Largest lake on Saturn’s moon Titan as smooth as a mirror

A new study has shown that the largest lake on Saturn’s moon Titan is as smooth as a mirror, varying in height by less than 3 millimeters, and good enough for skipping rocks on it.

London: A new study has shown that the largest lake on Saturn’s moon Titan is as smooth as a mirror, varying in height by less than 3 millimeters, and good enough for skipping rocks on it.

According to a report in New Scientist, the find, based on new radar observations, adds to a deluge of evidence that the moon’s lakes are indeed filled with liquid, rather than dried mud.

“Unless you actually poured concrete and spread it really, really smoothly, you’d never see something like that on Earth,” said team member Howard Zebker of Stanford University.

Astronomers have waffled on whether Saturn’s largest moon is dry or wet, but the bulk of the evidence points to liquid lakes.

The radar on the Cassini spacecraft, which arrived at Saturn in 2004, turned up dark splotches at Titan’s poles.

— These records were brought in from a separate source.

Relaxed surfaces of Ru3OsSi4 (R3)

Miller indices refer to the conventional cell with roughly a = 6.7 Å, c = 8.2 Å. A slab's termination, or an adsorbate's site, needn't be the most stable one. Unless it was free, the lattice is the bulk crystal's, which may come from another functional.

A (10-11) slab (3 Os, 9 Ru and 12 Si atoms), relaxed in r2SCAN with the first 8 atoms held:
24
Lattice="4.7173 0 0 -0.0105 4.7173 0 0 0 27.3643" pbc="T T F"
Ru 3.516 1.158 11.927
Si 2.528 3.36 12.086
Si 0.983 0.985 12.906
Ru -0.002 3.516 13.077
Os 2.358 2.363 14.287
Si 3.354 0.161 14.455
Si 0.154 2.529 15.279
Ru 1.151 0.001 15.437
Ru 3.305 1.06 7.426
Si 2.544 3.439 7.47
Si 0.955 1.059 8.094
Ru 0.105 3.508 8.361
Si 3.347 0.156 9.674
Os 2.358 2.41 9.667
Si 0.131 2.568 10.565
Ru 1.161 0.029 10.733
Ru 3.505 1.132 16.628
Si 2.492 3.327 16.799
Si 0.953 0.983 17.689
Ru 4.699 3.463 17.698
Os 2.436 2.38 19
Si 3.318 0.107 19.266
Ru 0.93 0.106 19.935
Si 0.137 2.46 19.904

A (10-11) slab (3 Os, 9 Ru and 12 Si atoms), relaxed in r2SCAN with the first 8 atoms held:
24
Lattice="4.7173 0 0 -0.0105 4.7173 0 0 0 27.3623" pbc="T T F"
Os 2.358 2.363 11.927
Si 3.354 0.161 12.096
Si 0.154 2.529 12.919
Ru 1.151 0.001 13.077
Ru 3.505 1.148 14.285
Si 2.518 3.349 14.444
Si 0.973 0.975 15.264
Ru 4.705 3.505 15.435
Si 3.318 0.184 7.426
Os 2.579 2.545 7.469
Si 0.21 2.449 8.084
Ru 1.045 0.036 8.34
Ru 3.512 1.111 9.661
Si 2.548 3.396 9.694
Si 1.004 0.968 10.537
Ru 0.006 3.503 10.73
Os 2.349 2.371 16.633
Si 3.376 0.175 16.817
Ru 1.15 0.031 17.699
Si 0.162 2.507 17.701
Ru 3.396 1.114 19.007
Si 2.552 3.392 19.239
Si 0.952 1.027 19.89
Ru 0.208 3.375 19.936

A (01-12) slab (4 Os, 12 Ru and 16 Si atoms), relaxed in r2SCAN with the first 10 atoms held:
32
Lattice="4.7173 0 0 0 6.6788 0 0 0 27.2334" pbc="T T F"
Ru 4.705 1.67 11.936
Os 2.347 0 11.978
Ru 3.494 4.153 12.789
Si 0.143 6.096 12.797
Si 0.962 3.339 13.36
Si 3.333 1.662 13.874
Ru 1.13 0.855 14.455
Si 2.507 5.6 14.456
Os 2.336 3.339 15.31
Ru 4.694 5.01 15.268
Si 3.458 1.653 7.3
Ru 1.139 0.952 7.842
Si 2.474 5.65 7.909
Ru 0.068 5.098 8.607
Os 2.476 3.383 8.73
Si 0.172 2.797 9.235
Ru 3.509 0.803 9.529
Si 1.007 0.068 10.016
Si 3.36 4.995 10.502
Si 2.538 2.313 11.107
Ru 1.12 4.196 11.113
Ru 3.461 0.818 16.138
Si 0.144 2.695 16.139
Si 0.952 0.003 16.736
Si 3.351 4.881 17.205
Ru 1.112 4.158 17.72
Si 2.512 2.19 18.063
Ru 0.08 1.591 18.551
Os 2.401 6.539 18.615
Ru 3.443 4.067 19.416
Si 0.107 6.014 19.368
Si 1.021 3.365 19.954

A (11-20) slab (4 Os, 12 Ru and 16 Si atoms), relaxed in r2SCAN with the first 10 atoms held:
32
Lattice="4.7173 0 0 -0.0211 6.6638 0 0 0 27.2818" pbc="T T F"
Ru 1.161 2.506 11.955
Ru 3.516 4.171 11.996
Os 2.379 0.028 12.81
Si 0.983 4.742 12.81
Si 0.175 0.848 13.393
Si 2.539 2.506 13.889
Ru 0.009 3.318 14.479
Si 3.354 5.256 14.487
Ru 3.526 0.839 15.335
Ru 1.151 5.838 15.294
Si 2.422 2.549 7.295
Ru 0.025 3.229 7.854
Si 3.387 5.203 7.922
Ru 1.073 5.743 8.618
Ru 3.401 0.8 8.729
Si 0.974 1.368 9.226
Os 2.36 3.372 9.545
Si 0.125 4.114 10.046
Si 2.514 5.853 10.503
Si 3.35 1.871 11.131
Ru 0.016 6.651 11.125
Si 0.98 1.461 16.163
Os 2.389 3.364 16.179
Si 0.156 4.177 16.783
Si 2.501 5.914 17.222
Ru -0.004 6.646 17.727
Si 3.375 1.987 18.056
Ru 1.054 2.526 18.577
Ru 3.464 4.281 18.678
Os 2.391 0.135 19.409
Si 1.048 4.799 19.402
Si 0.039 0.685 20.008

A (11-23) slab (5 Os, 15 Ru and 20 Si atoms), relaxed in r2SCAN with the first 10 atoms held:
40
Lattice="4.7173 0 0 0.0105 10.5577 0 0 0 23.5416" pbc="T T F"
Si 0.154 0.245 10.008
Si 2.528 9.809 11.426
Ru 3.505 4.742 11.495
Os 2.358 7.394 11.522
Si 3.344 2.036 11.738
Si 0.973 3.789 11.78
Ru 1.14 1.086 12.035
Ru 4.715 8.993 12.01
Si 0.154 6.582 12.116
Si 2.518 5.588 13.533
Si 2.462 7.644 7.323
Ru 3.513 2.446 7.364
Si 3.458 10.55 7.53
Si 1.014 1.581 7.559
Os 2.462 5.236 7.586
Si 0.14 4.48 7.725
Ru 0.093 6.935 7.832
Ru 1.195 9.634 7.847
Si 2.556 3.497 9.32
Ru 3.507 8.975 9.386
Os 2.398 1.068 9.487
Si 3.384 6.233 9.603
Si 1.013 8.073 9.661
Ru 0.016 2.653 9.926
Ru 1.109 5.317 9.946
Ru 3.455 0.526 13.587
Os 2.358 3.176 13.607
Si 3.37 8.309 13.843
Si 0.976 10.169 13.931
Ru 0.025 4.758 14.042
Ru 1.128 7.398 14.14
Si 0.172 2.335 14.253
Ru 3.523 6.765 15.673
Os 2.424 9.448 15.679
Si 2.458 1.341 15.772
Si 3.366 4.262 15.949
Ru 0.057 0.599 15.976
Si 1.046 5.831 15.986
Ru 1.15 3.399 16.18
Si 0.093 8.745 16.223

A (3-1-21) slab (5 Os, 15 Ru and 20 Si atoms), relaxed in r2SCAN with the first 10 atoms held:
40
Lattice="4.7173 0 0 0.0316 10.5388 0 0 0 23.5498" pbc="T T F"
Si 3.386 6.08 10.005
Si 1.015 7.099 11.433
Ru 0.019 1.601 11.51
Ru 1.193 9.491 11.535
Si 2.55 2.557 11.813
Si 0.185 4.288 11.758
Ru 3.547 7.899 12.024
Os 2.389 5.25 12.051
Si 3.396 10.298 12.117
Si 0.994 0.779 13.545
Si 1.113 9.225 7.303
Ru 0.021 3.895 7.366
Si 0.095 6.354 7.529
Ru 1.096 1.086 7.569
Si 2.523 4.762 7.592
Si 3.431 1.832 7.773
Ru 3.484 9.918 7.843
Os 2.376 7.25 7.897
Si 0.977 2.852 9.296
Ru 0.049 7.91 9.417
Ru 1.129 5.265 9.503
Si 0.158 0.103 9.601
Si 2.552 8.831 9.711
Ru 3.522 3.68 9.936
Os 2.419 1.024 9.95
Ru 1.153 3.166 13.611
Ru 0.07 5.818 13.609
Si 0.172 8.556 13.871
Si 2.551 6.732 13.974
Ru 3.486 1.584 14.054
Si 3.349 4.001 14.224
Os 2.409 9.484 14.169
Ru 1.102 7.449 15.717
Ru 4.723 10.126 15.692
Si 1.052 5.013 15.811
Si 2.476 0.53 16.036
Si 0.098 2.117 16.03
Ru 3.454 5.721 15.996
Os 2.366 2.97 16.162
Si 3.454 8.133 16.224

A (02-21) slab (4 Os, 12 Ru and 16 Si atoms), relaxed in r2SCAN with the first 14 atoms held:
32
Lattice="6.6639 0 0 -3.317 5.7797 0 0 0 24.9713" pbc="T T F"
Si 4.164 0.201 10.537
Si 1.914 2.077 10.549
Si -1.925 4.974 10.535
Ru -0.029 0.957 11.331
Ru 4.16 2.438 11.332
Os 0.021 3.847 11.332
Si 2.498 4.333 12.31
Ru 2.487 0.49 12.661
Si 4.724 1.123 13.26
Si 0.832 2.13 13.262
Si -1.418 4.006 13.274
Ru 3.303 2.887 14.057
Ru 0.828 4.367 14.058
Os -3.311 5.776 14.058
Ru -0.841 2.416 7.364
Si 5.223 0.254 7.927
Si 1.339 2.954 7.877
Si 4.268 4.014 7.935
Ru 0.89 0.483 8.624
Os 3.3 1.861 8.634
Ru -0.014 4.865 8.624
Si -0.831 2.398 9.606
Ru 2.504 4.337 9.941
Si 2.476 0.458 15.01
Ru -0.843 2.422 15.182
Si 5.208 0.148 16.144
Si 4.167 4.084 16.142
Si 1.396 3.033 16.163
Ru 0.803 0.646 16.691
Os 3.435 1.862 16.669
Ru -0.133 4.753 16.697
Si -0.897 2.416 17.538

A (0001) slab (4 Os, 12 Ru and 16 Si atoms), relaxed in r2SCAN with the first 14 atoms held:
32
Lattice="6.6788 0 0 3.3394 5.784 0 0 0 24.9581" pbc="T T F"
Ru 2.525 0.471 10.92
Ru 5.008 1.952 10.92
Ru 2.484 3.362 10.92
Si 7.262 1.583 11.714
Si 4.418 4.488 11.714
Si 8.356 5.498 11.714
Os 6.679 3.856 12.313
Si 3.339 1.928 12.645
Ru 1.669 0.024 13.637
Ru 5.824 1.434 13.637
Ru 2.525 4.327 13.637
Si 7.758 2.56 14.431
Si 5.017 3.57 14.431
Si 7.262 5.439 14.431
Si 0 0 7.418
Ru 5.958 2.32 8.292
Ru 8.37 4 8.292
Ru 5.709 5.249 8.292
Si 4.404 0.603 8.856
Si 1.66 1.669 8.856
Si 3.955 3.512 8.856
Os 0 0 9.792
Si 6.679 3.856 9.931
Os 3.339 1.928 15.021
Si 0 0 15.314
Ru 5.85 2.469 16.344
Ru 8.294 3.832 16.344
Ru 5.892 5.267 16.344
Si 4.489 0.571 17.072
Si 1.59 1.611 17.072
Si 3.939 3.602 17.072
Os 0 0 17.55

A (21-31) slab (5 Os, 15 Ru and 20 Si atoms), relaxed in r2SCAN with the first 16 atoms held:
40
Lattice="4.7173 0 0 -0.0316 10.5388 0 0 0 25.3355" pbc="T T F"
Ru 0.009 1.56 10.811
Ru 3.495 9.476 10.838
Si 0.154 5.882 11.11
Si 3.354 3.396 11.433
Si 0.962 9.76 11.791
Si 2.518 7.298 12.106
Os 2.368 1.071 12.409
Ru 1.151 3.692 12.383
Ru 3.505 5.258 12.949
Ru -0.012 7.881 12.923
Si 0.164 1.663 13.222
Si 3.333 9.716 13.545
Si 0.973 5.542 13.902
Si 2.528 3.079 14.217
Os 2.347 7.391 14.52
Ru 1.13 10.012 14.495
Si 3.404 1.155 7.542
Si 2.409 5.177 8.005
Ru 1 1.57 8.145
Os 2.454 9.673 8.349
Ru 0.043 5.717 8.747
Ru 3.426 3.143 8.862
Si 0.132 9.991 8.865
Si 3.341 7.59 9.201
Si 0.996 3.488 9.549
Si 2.493 1.012 9.965
Ru 1.151 7.931 10.281
Os 2.352 5.339 10.383
Ru -0.009 3.615 14.932
Ru 3.531 1.024 15.062
Si 0.103 7.982 15.361
Si 3.37 5.459 15.766
Si 1.013 1.338 16.132
Si 2.523 9.491 16.432
Ru 1.06 5.781 16.461
Os 2.39 3.257 16.571
Ru 0.129 9.82 17.029
Ru 3.349 7.373 17.166
Si 0.018 3.696 17.309
Si 1.019 7.766 17.776

A (3-2-12) slab (6 Os, 18 Ru and 24 Si atoms), relaxed in r2SCAN with the first 16 atoms held:
48
Lattice="6.6639 0 0 0.0149 8.1767 0 0 0 25.1635" pbc="T T F"
Si 1.929 7.602 11.063
Os 0.021 1.355 11.212
Ru 4.16 0.027 11.681
Ru 5.834 4.082 11.657
Si 4.179 5.829 11.677
Si 2.498 2.14 11.972
Si 1.407 4.879 12.011
Ru 6.65 6.807 12.174
Si 5.246 2.153 12.99
Os 3.353 4.083 13.138
Si 0.832 0.38 13.603
Ru 0.828 2.755 13.608
Ru 2.502 6.81 13.584
Si 5.83 4.867 13.898
Si 4.739 7.607 13.937
Ru 3.303 1.358 14.1
Si 1.996 2.383 7.486
Os 0.238 3.933 7.672
Ru 4.257 2.805 7.935
Ru 5.937 6.793 7.858
Si 4.387 0.441 7.959
Si 2.486 4.823 8.073
Si 1.388 7.603 8.112
Ru 6.646 1.352 8.346
Si 5.154 4.939 8.987
Os 3.314 6.833 9.186
Ru 2.51 1.361 9.759
Si 0.881 3.15 9.819
Ru 0.835 5.524 9.802
Si 5.842 7.565 10.027
Si 4.729 2.177 10.139
Ru 3.311 4.116 10.263
Si 1.883 4.802 14.958
Os 0.025 6.809 15.084
Ru 5.828 1.336 15.387
Ru 4.171 5.518 15.44
Si 4.17 3.131 15.517
Si 2.53 7.641 15.756
Si 1.379 2.204 16.031
Ru 6.506 4.094 16.124
Os 3.446 1.339 16.959
Si 5.296 7.645 16.991
Ru 2.582 4.02 17.169
Ru 0.852 0.107 17.329
Si 1.022 5.874 17.421
Si 5.796 1.999 17.661
Si 4.727 4.904 17.661
Ru 3.286 6.821 17.756

A (12-32) slab (6 Os, 18 Ru and 24 Si atoms), relaxed in r2SCAN with the first 16 atoms held:
48
Lattice="6.6639 0 0 -0.0149 8.1767 0 0 0 25.1804" pbc="T T F"
Si 1.392 3.297 11.063
Ru 3.303 1.368 11.227
Ru 5.819 2.698 11.696
Si 5.815 5.072 11.706
Ru 4.145 6.82 11.673
Si 0.832 0.573 11.983
Si 1.899 6.036 12.033
Os 3.338 4.094 12.191
Si 4.724 0.57 12.99
Ru 6.62 6.817 13.154
Si 2.483 2.345 13.632
Ru 0.813 4.092 13.6
Ru 2.472 8.147 13.622
Si 4.149 6.022 13.909
Si 5.231 3.309 13.96
Os 0.006 1.366 14.117
Si 1.374 0.356 7.467
Ru 3.072 6.947 7.645
Ru 4.073 4.081 7.886
Ru 5.777 8.115 7.95
Si 5.638 2.295 7.953
Si 0.848 6.087 8.097
Si 1.96 3.274 8.203
Os 3.386 1.344 8.373
Si 4.837 5.98 8.942
Ru 0.032 4.069 9.199
Ru 0.834 1.362 9.775
Ru 2.502 5.387 9.808
Si 2.458 7.746 9.821
Si 4.178 3.317 10.043
Si 5.258 0.571 10.157
Os 0.01 6.791 10.283
Si 1.408 6.094 14.956
Ru 3.29 4.083 15.099
Ru 4.135 1.38 15.412
Ru 5.8 5.384 15.445
Si 5.799 7.765 15.547
Si 0.811 3.216 15.751
Si 1.895 0.523 16.048
Os 3.445 6.796 16.142
Ru 6.496 1.374 16.994
Si 4.654 3.228 17.007
Ru 0.712 6.86 17.182
Ru 2.429 2.61 17.354
Si 2.289 5.018 17.452
Si 4.115 0.698 17.67
Os 0.028 4.064 17.739
Si 5.234 5.982 17.675

A (10-10) slab (6 Os, 18 Ru and 24 Si atoms), relaxed in r2SCAN with the first 16 atoms held:
48
Lattice="6.6788 0 0 0 8.1524 0 0 0 25.1861" pbc="T T F"
Ru 5.824 5.435 11.066
Si 0.583 7.359 11.215
Si 1.677 1.924 11.274
Ru 5.008 0 11.584
Os 3.339 4.042 11.56
Si 3.339 6.427 11.56
Ru 5.865 2.718 12.031
Si 1.079 4.641 12.192
Ru 2.484 0 12.994
Si 3.923 1.924 13.143
Si 5.017 4.641 13.202
Si 0 0.992 13.488
Ru 1.669 2.718 13.512
Os 0 6.759 13.488
Ru 2.525 5.435 13.959
Si 4.418 7.359 14.12
Ru 5.79 8.146 7.418
Si 0.571 1.911 7.488
Si 1.708 4.821 7.503
Si 3.511 0.944 7.713
Os 3.392 6.695 7.851
Ru 5.08 2.76 8
Ru 5.986 5.448 8.19
Si 1.129 7.322 8.181
Ru 2.358 2.704 9.039
Si 3.92 4.587 9.139
Si 5.069 7.292 9.423
Si 0.009 3.684 9.626
Os 0.004 1.286 9.728
Ru 1.673 5.46 9.783
Ru 2.525 0.005 10.097
Si 4.382 2.002 10.224
Ru 5.814 2.687 14.899
Si 0.566 4.622 15.004
Si 1.678 7.367 15.144
Os 3.337 1.283 15.382
Si 3.353 3.665 15.38
Ru 5.003 5.428 15.413
Ru 5.817 8.127 15.987
Si 0.98 1.857 16.205
Ru 2.467 5.405 16.838
Si 3.889 7.319 17
Si 5.027 1.985 17.105
Os 0.083 3.99 17.22
Si 0.213 6.361 17.255
Ru 1.772 8.14 17.303
Ru 2.736 2.816 17.532
Si 4.478 4.385 17.701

The darkness in radar indicates those regions are very smooth, like the signal expected from the surface of a liquid lake.

Spectral data also showed that the apparent lakes seem to be filled with methane and ethane, which would be liquid on Titan’s frigid surface, and “geomorphologically, they just look like lakes,” Zebker said.

But, previous radar observations viewed the apparent lakes at an angle, and therefore did not see bright radar glints reflected back from their surface, leaving open the possibility that the features were dry lake beds or patches of soot.

Now, researchers report seeing just that signal.

In December last year, Cassini pointed its radar straight down over Titan’s largest lake, Ontario Lacus, which spans 235 kilometres at the moon’s south pole.

The reflected signal was so strong, it maxed out the probe’s receiver.

The radar echoes revealed a surface covering thousands of square metres whose height varies by less than 3 millimetres – 10 times as flat as previous measurements were able to reveal.

“It’s very hard to imagine a solid surface that is smooth on the order of millimeters,” lead author Lauren Wye of Stanford told New Scientist.

This provides strong evidence that the lake is currently liquid, not dried mud.

“If you’ve ever walked outside and seen an area on the ground where there’s mud and the water dries up, even that is pretty flat – but you get cracks in the mud and pieces that curl up,” Zebker said. “You never see anything as smooth as what we’re inferring for Titan’s surface,” he added.

Confirming the presence of liquid on Titan adds to the long list of similarities between Titan and Earth.